Target Community & Educational Services opens new homes for clients, grad students

Back in a corner lot of a quiet shady drive in central Westminster sits a new house with light brown siding, a broad driveway and a covered front patio with a rocking chair. And in last Thursday, in that rocking chair, sat Helen Smith.

“Do you like our house?” she asked visitors.


Smith is one of three clients of Target Community & Educational Services, Inc. — along with Susan Shober and Laurie Whayland — who live in the new home on Park Drive, a recent upgrade from their old homes, on Velvet Run Road, Chazadal Way and other Westminster locations, which were built in the early 1990s.

“It’s bright here,” Smith said of the new home. “There’s no cars, buses. The other was noisy. We like it here.”

Target is a nonprofit, licensed agency that provides services for children and adults with intellectual and developmental disabilities, according to President Tom Zirpoli.

“We serve about 300 individuals a year,” he said.

Of those 300, about 25 are people who Target cares for in eight homes that are staffed to take care of the needs of those clients, Zirpoli said.
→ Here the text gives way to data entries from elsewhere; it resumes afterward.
Computed values

Crystal, Symmetry, System, Method, Remark, Result
ZrNbP, No. 62, -, DFT-r2SCAN, -, formation enthalpy -1.20 eV atom⁻¹
SbTe2Se6, No. 12, (20-1) surface, r2SCAN+D4, -, E_vac − E_F 5.41 eV
BaZrN2, No. 129, -, the RPA on formation and cohesion (on r2SCAN's orbitals), from hcp Zr, E_f (RPA) -1.41 eV atom⁻¹
SrRuSi2, P21/m, -, r2SCAN+rVV10, -, G-modulus 60 GPa; Young modulus 152 GPa
W7Mo5, Cmmm, (111) surface, DFT-r2SCAN, -, E_vac − E_F 4.06 eV
SrAlSnH, No. 156, (11-20) surface, r2SCAN+rVV10, -, VBM depth below vacuum 4.07 eV
HgCdSe2, P-4m2, interstitial Au, "the study of a defect (r2SCAN+rVV10, against HSE06's band edges)", -, "E_form (mid-gap Fermi level, growth conditions favoring the defect) 0.31 eV; midgap interstitial formation energy E_form relative to the elemental phase 0.31 eV"
Sr2SeS, No. 166, -, DFT-HSE06, -, computed direct band gap 3.73 eV
NaLi2PS4, No. 121, -, DFT-r2SCAN, -, B_0 31 GPa
Ge3As2Te6, No. 166, -, r2SCAN+rVV10, -, G-modulus 30 GPa; Young modulus 72 GPa
La3Ni3Zn, Cmcm, "(010) surface, no spin", DFT-PBEsol, -, E_surf 1.02 J/m2
SrSnTeO6, No. 149, (10-11) surface, DFT-r2SCAN, may be polar, E_surf 1.06 J/m2
Rb2Te5, No. 12, -, r2SCAN+rVV10, -, formation enthalpy -0.64 eV atom⁻¹
Ba3SiO5, No. 140, -, "the study of doping limits (r2SCAN, against HSE06's band edges)", -, E_CBM − E_pin for n-type doping 0.72 eV; p-type pinning level E_pin − E_VBM 0.56 eV
Y2Ni2Bi, No. 65, "(010) surface, sites: 1", the study of adsorption in the RPA (on RPBE's orbitals and r2SCAN's structures), -, RPA adsorption energy of Cl -1.96 eV; E_ads^RPA(OH) -1.48 eV; E_ads(Cl) − E_ads(OH) (RPA) -0.48 eV
Li4Sn2Si3O12, No. 167, -, DFT-r2SCAN, -, computed direct band gap 4.22 eV
Zr3Te, No. 82, -, r2SCAN+rVV10, -, total magnetic moment per atom 0.00 μB/atom
Er3Au4Al4, No. 71, -, DFT-r2SCAN, -, G-modulus 49 GPa; Young modulus 129 GPa
Y2NiAlGe5, No. 38, "(110) surface, non-spin-polarized", DFT-r2SCAN, -, E_vac − E_F 3.92 eV
NaSr2AlP3, No. 12, -, r2SCAN+rVV10, -, total magnetic moment per atom 0.00 μB/atom
Rb2MgWO2(AsO4)2, P1, -, DFT-r2SCAN, -, crystallographic density D_x 4.57 g/cc; formation energy ΔE_cp relative to the most competing phases -10 meV/atom; cohesive energy of the solid 4.89 eV atom⁻¹
NdPt3B, No. 99, -, DFT-r2SCAN, -, formation enthalpy -0.96 eV atom⁻¹
Ac2SnTe, P4/mmm, -, DFT-r2SCAN, -, G-modulus 25.4 GPa; Young modulus 64.9 GPa
Ti3Zn, No. 194, -, DFT-r2SCAN, -, B_0 104 GPa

Calculated properties

L11 PtCu, chromium-for-copper substitution, 1 out of 16 | r2SCAN meta-GGA | mean density of states in a window of roughly ±0.4 eV centred on EF: 0.514 states/eV per atom | spin polarization near the Fermi level: 9.56 % | largest atomic spin magnetic moment: 3.315 μ_B
TiCoNi2 in P4/mmm, Fe substituting for Ni, 1 in 16 | DFT (PBEsol) | mean density of states in a window of roughly ±0.4 eV centred on EF: 0.819 states/eV per atom | spin polarization near the Fermi level: -38.06 % | net spin magnetisation per cell: 7.845 μ_B | largest atomic spin magnetic moment: 1.949 μ_B
monoclinic HfTaPtS6 in Cm | BEEF-vdW | mean density of states in a window of roughly ±0.4 eV centred on EF: 0.418 states/eV per atom
tetragonal Ti4AgAl5 in P4/mmm, neutral titanium monovacancy (site 2 of 2), 40-site supercell | vdW-DF3-opt1 | mean density of states in a window of roughly ±0.4 eV centred on EF: 0.709 states/eV per atom
hexagonal americium(III) chloride (AmCl3) in P63/m, neutral lithium in an interstitial position, 24-site supercell | r2SCAN meta-GGA (remark: doubtful: the cells may be in different spin or electronic states, so their differences needn't come from the stated change) | mean density of states in a window of roughly ±0.4 eV centred on EF: 0.475 states/eV per atom
monoclinic TaNb4Si3 in C2/c, neutral tantalum-on-niobium antisite defect, 32-site supercell | HISS | mean density of states in a window of roughly ±0.4 eV centred on EF: 0.394 states/eV per atom
trigonal ScPdP in P31m, neutral scandium-on-palladium antisite defect, 27-site supercell | OFR2 | mean density of states in a window of roughly ±0.4 eV centred on EF: 0.398 states/eV per atom
orthorhombic ScPt2 in Fddd | r2SCAN meta-GGA | mean density of states in a window of roughly ±0.4 eV centred on EF: 0.334 states/eV per atom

Those needs can range from assistance doing everything from eating to bathing, or, as in the case of the three women at the new Park Drive home, assisting fairly independent people in their daily lives, according to residential manager of multiple Target homes Jessica Mussellman.

“We really try to facilitate a lot of independence so, daily, weekly monthly, we track their goals and progress as far as becoming more independent people,” she said.

But everyone gets older, Zirpoli noted, and as Target’s clientele have aged, the organization has been upgrading their network of homes in order to future-proof their resources and allow their clients to age in place.

“The agency has been around since ’83 and at that time a lot of the clients were very young, even teens and young adults. Now they are in their 50s and 60s and 70s,” he said. “We can’t have houses with stairs, and we have one house left that is a split level and that’s got to go, that’s my next project. We just can’t have homes that are not accessible.”

That means for the home — and its twin, built at the same time and next door on Park Drive, a $1.1 million project in total — wider hallways, accessible, roll-in bathtubs, an open floor plan and PVC flooring that looks like hardwood but can handle spills and scuffs and scrapes.

“Right now these ladies might not need the accessibility, but we hope to have them for the rest of their lives,” Mussellman said. “This home is to help them age in place, so if they should ever need to be in a wheelchair or need a walker or anything of that nature, they live in a home that provides that for them.”

This brought immediate benefits for the three women, especially Smith, who enjoys cooking in the large kitchen open to the living/common room in the front of the house.

“I like to read cookbooks,” she said.

All three women showed off their new rooms with pride, having selected the paint color for their new digs — light blue for Shober, a light brown/rose for Whayland and a bright yellow-orange for Smith.


But it’s not just more pleasant, or useful at some future date — according to Tiffeny Ricks and Nichele Sumner, the two live-in community living managers in the home, who have their own basement apartment — the new layout makes the day-to-day much easier.

“The house that we had before was a tri-level house,” Ricks said. “We still stayed in the basement, but the ladies had upstairs and downstairs.”

“If they need help we are able to get to them much faster than we would be if we were in the old house,” Sumner added. “I definitely like that and you can kind of hear everything that is going on because everyone is on the same level.”

Ricks and Sumner are graduate students in the second year of a program at McDaniel College, where Zirpoli is also the Laurence J. Adams Endowed Chair in Special Education, that will soon see them graduate with master’s degrees in human services management. Zirpoli is the coordinator for the graduate program.

Both women have an interest in working with people with disabilities and were drawn from around the state — Montgomery County for Sumner, the Eastern Shore for Ricks — to McDaniel for the opportunity to work at Target as part of their education.

“You get behind the scenes of everything when you live with them, because we’re around them 24/7,” Ricks said. “It’s amazing actually. It’s very good hands-on experience.”

It’s a good experience for the clients as well.

“These ladies help me a lot,” Smith said of Ricks and Sumner.